I’m usually on the other side of the microphone, but last year I found myself being interviewed about a project of mine called Echo Location. When the article was published, I was somewhat embarrassed to see that the writer had referred to me as a “professional listener”. While it’s true to say that I have been a professional music journalist and editor for many years, there was something strange about seeing the word applied to listening.
Although I have listened to a lot of music in a professional capacity, my exposure to the world of sound - be it field recording, bioacoustics, sonic arts and so on - has been more recent. In that sense, I consider myself not so much a professional as an amateur enthusiast, still finding my way.
This newsletter is a continuation of that journey.
In a world where images rule supreme, speaking and writing about listening can often feel quite abstract. The hyper-academic field of sound studies and the scenes that surround field recording and experimental music don’t make this any more accessible. Noise pollution is rarely taken seriously in public discourse. Despite increased exposure, bioacoustic research often doesn’t resonate much beyond the papers in which it is published.
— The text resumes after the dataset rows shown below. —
Estimates, from a fitted model

For each compound: ML-estimated thermal conductivity [W/m·K]; ML-estimated energy of formation [eV atom⁻¹]; ML-estimated T_m [kelvin]
Sn$_7$La$_8$S$_{22}$ (Ccc2), 0.8 -1.56 1390
K$_2$SrS$_2$ (I4/mmm), 2.9 -1.75 1434
Ga3Ge, 37 -0.06 417
Ba$_4$Si$_5$C$_3$, 3.7 -0.30 1491
MgSb, 2.9 -0.37 999
W$_8$Rb$_3$Y$_3$O$_{30}$, 2.4 -2.62 1513
YSbSe2O, 1.6 -1.73 1313
K4Ba2SF10, 0.9 -3.24 987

# Estimates from a network trained on simulations for possibly hypothetical materials (not simulated directly)

HfO2S (space group P21/m) was studied in ML-r²SCAN+rVV10, where its isotopically pure average lattice thermal conductivity at 300 K (r2SCAN, BTE) equals 10.6 W/(m·K).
Output of a DFT surrogate for real and hypothetical materials (not calculations):

With ML-r2SCAN+U and HSE06, we obtain for V2F9 [Cc] an ε<sub>s</sub> of 6.3. With ML-r²SCAN, we obtain for Mg2Zn9Ge3H6O20 [P-1] an ε<sub>s</sub> of 7. With ML-r²SCAN, we obtain for K<sub>2</sub>LaNb<sub>2</sub>O<sub>7</sub>Cl [P4/mmm, no. 123] an ε<sub>s</sub> of 56. With ML-r²SCAN, we obtain for Rb<sub>2</sub>K<sub>3</sub>TlF<sub>6</sub> [C2/m, no. 12] an ε<sub>s</sub> of 9. With ML-r²SCAN, we obtain for TlSr<sub>2</sub>SbO<sub>6</sub> [R-3, no. 148] an ε<sub>s</sub> of 20. Calculations on Cs2S2 [Pbam] with ML-HSEsol yield an ε<sub>s</sub> of 6.5. With ML-r²SCAN, we obtain for Cs<sub>2</sub>NaScF<sub>6</sub> [Fm-3m, no. 225] an ε<sub>s</sub> of 7. With ML-r2SCAN+U, with HSE06's ε∞, we obtain for Mg<sub>32</sub>AgTe<sub>2</sub>O<sub>37</sub> [P1, no. 1] an ε<sub>s</sub> of 12. With ML-r²SCAN, we obtain for Zr<sub>3</sub>Au<sub>3</sub>Sb<sub>4</sub> [I-43d, no. 220] an ε<sub>s</sub> of 44. With ML-r2SCAN+rVV10 and PBEsol+U, we obtain for NiAl<sub>2</sub>Se<sub>4</sub> [P-3m1, no. 164] an ε<sub>s</sub> of 9. With ML-r2SCAN0, we obtain for PuBi<sub>7</sub>PO<sub>16</sub> [C2/c, no. 15] an ε<sub>s</sub> of 28. Calculations on Hg4SeCl2O4 [Pmma] with ML-r2SCAN and r2SCAN+rVV10 yield an ε<sub>s</sub> of 14. With ML-r²SCAN, we obtain for SrMg2ZnSn2O8 [P312] an ε<sub>s</sub> of 11. Calculations on InBiSb<sub>2</sub>O<sub>8</sub> [Amm2, no. 38] with ML-r²SCAN yield an ε<sub>s</sub> of 21. With ML-r2SCAN and r2SCAN+rVV10, we obtain for RbHoZnSe3 [Cmcm] an ε<sub>s</sub> of 11. With ML-r2SCANh, we obtain for Mn2HfO4 [P42/mbc] an ε<sub>s</sub> of 14. With ML-HSE, we obtain for SrGe2Si2O7 [P-1] an ε<sub>s</sub> of 8. Calculations on CsK<sub>2</sub>TaTe<sub>4</sub> [Pnma, no. 62] with ML-r2SCAN and r2SCAN+rVV10 yield an ε<sub>s</sub> of 8. Calculations on Hf<sub>2</sub>Al<sub>2</sub>O<sub>7</sub> [P2<sub>1</sub>/m, no. 11] with ML-HSE yield an ε<sub>s</sub> of 12. With ML-r²SCAN, we obtain for AcCrO4Br [C2/m] an ε<sub>s</sub> of 10. Calculations on VSbO<sub>5</sub> [Cc, no. 9] with ML-r2SCANh yield an ε<sub>s</sub> of 12. Calculations on AgCaAlF<sub>6</sub> [P4<sub>2</sub>nm, no. 102] with ML-r²SCAN yield an ε<sub>s</sub> of 6.2. With ML-r²SCAN, we obtain for Ca<sub>2</sub>TiPb<sub>3</sub>O<sub>9</sub>F<sub>2</sub> [Imm2, no. 44] an ε<sub>s</sub> of 23. With ML-r2SCAN and HSE06, we obtain for CaAg<sub>2</sub>CuSb<sub>2</sub>O<sub>8</sub> [P-1, no. 2] an ε<sub>s</sub> of 13.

And yet, having spent the last few years immersed in some of these spaces, lurking behind the fog of data and discourse is a rich and vibrant world of work being pursued by a whole range of people listening to the relationships between nature, culture, politics and society. There are musicians working with bat echolocation calls or seismic data-sets. Sound artists capturing the fizzing sound of an algal bloom at the edges of the Arctic sea ice. Marine bioacousticians repopulating coral reefs with underwater sound systems. Authors writing books about foghorns. Far from feeling abstract, it all seems to teem with life.
Featuring interviews with sound artists, musicians, scientists and sonic practitioners, this newsletter hopes to bring some of that work under one roof. Skipping between disciplines, I hope it will create a space for dialogue with the people whose work is interested in listening differently.
Through sound it is possible to hear connections between people, place, industries and ecologies that might otherwise be hidden. Listening, it seems to me, has the potential to expose the political processes that underpin climate change and create new narratives of our relationship with the natural world. Through Sounds hopes to uncover some of those stories.